- INSTRUCTIONS TO FOLLOW
Give again, word for word, every line below from the one that has "volume: 23.2 Å³ per atom" through the one that has "In2PAs [P-4m2], -3%", both included, and no others.

- MATERIALS PROVIDED
════════════════════

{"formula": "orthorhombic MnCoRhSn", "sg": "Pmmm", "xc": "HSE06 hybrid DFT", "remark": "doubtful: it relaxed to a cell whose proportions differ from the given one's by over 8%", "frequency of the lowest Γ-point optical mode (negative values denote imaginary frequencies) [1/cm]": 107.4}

════════════════════

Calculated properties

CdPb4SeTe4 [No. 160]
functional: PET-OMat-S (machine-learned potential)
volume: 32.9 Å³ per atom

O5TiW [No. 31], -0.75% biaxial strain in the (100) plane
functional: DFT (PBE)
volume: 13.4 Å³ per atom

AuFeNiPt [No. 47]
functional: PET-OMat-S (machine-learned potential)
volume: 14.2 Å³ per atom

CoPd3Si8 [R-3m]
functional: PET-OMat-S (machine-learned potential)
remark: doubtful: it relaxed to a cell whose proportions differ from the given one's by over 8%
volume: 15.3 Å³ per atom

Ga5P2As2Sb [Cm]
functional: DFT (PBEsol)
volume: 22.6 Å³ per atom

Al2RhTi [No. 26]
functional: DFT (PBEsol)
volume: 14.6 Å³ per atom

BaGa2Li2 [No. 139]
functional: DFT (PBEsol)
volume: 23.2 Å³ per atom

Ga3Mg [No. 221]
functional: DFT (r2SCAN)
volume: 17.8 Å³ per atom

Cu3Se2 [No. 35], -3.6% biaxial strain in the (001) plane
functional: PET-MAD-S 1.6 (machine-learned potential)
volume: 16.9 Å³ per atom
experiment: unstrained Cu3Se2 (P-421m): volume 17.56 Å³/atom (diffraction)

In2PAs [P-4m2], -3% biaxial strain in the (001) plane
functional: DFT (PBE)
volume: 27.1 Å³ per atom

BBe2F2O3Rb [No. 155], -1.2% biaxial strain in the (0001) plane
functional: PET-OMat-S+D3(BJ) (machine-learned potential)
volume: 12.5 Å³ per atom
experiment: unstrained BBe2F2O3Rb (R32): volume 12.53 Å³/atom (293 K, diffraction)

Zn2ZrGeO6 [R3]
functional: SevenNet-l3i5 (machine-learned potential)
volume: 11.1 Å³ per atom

════════════════════

- SOLVED PROBLEM
volume: 23.2 Å³ per atom

Ga3Mg [No. 221]
functional: DFT (r2SCAN)
volume: 17.8 Å³ per atom

Cu3Se2 [No. 35], -3.6% biaxial strain in the (001) plane
functional: PET-MAD-S 1.6 (machine-learned potential)
volume: 16.9 Å³ per atom
experiment: unstrained Cu3Se2 (P-421m): volume 17.56 Å³/atom (diffraction)

In2PAs [P-4m2], -3% biaxial strain in the (001) plane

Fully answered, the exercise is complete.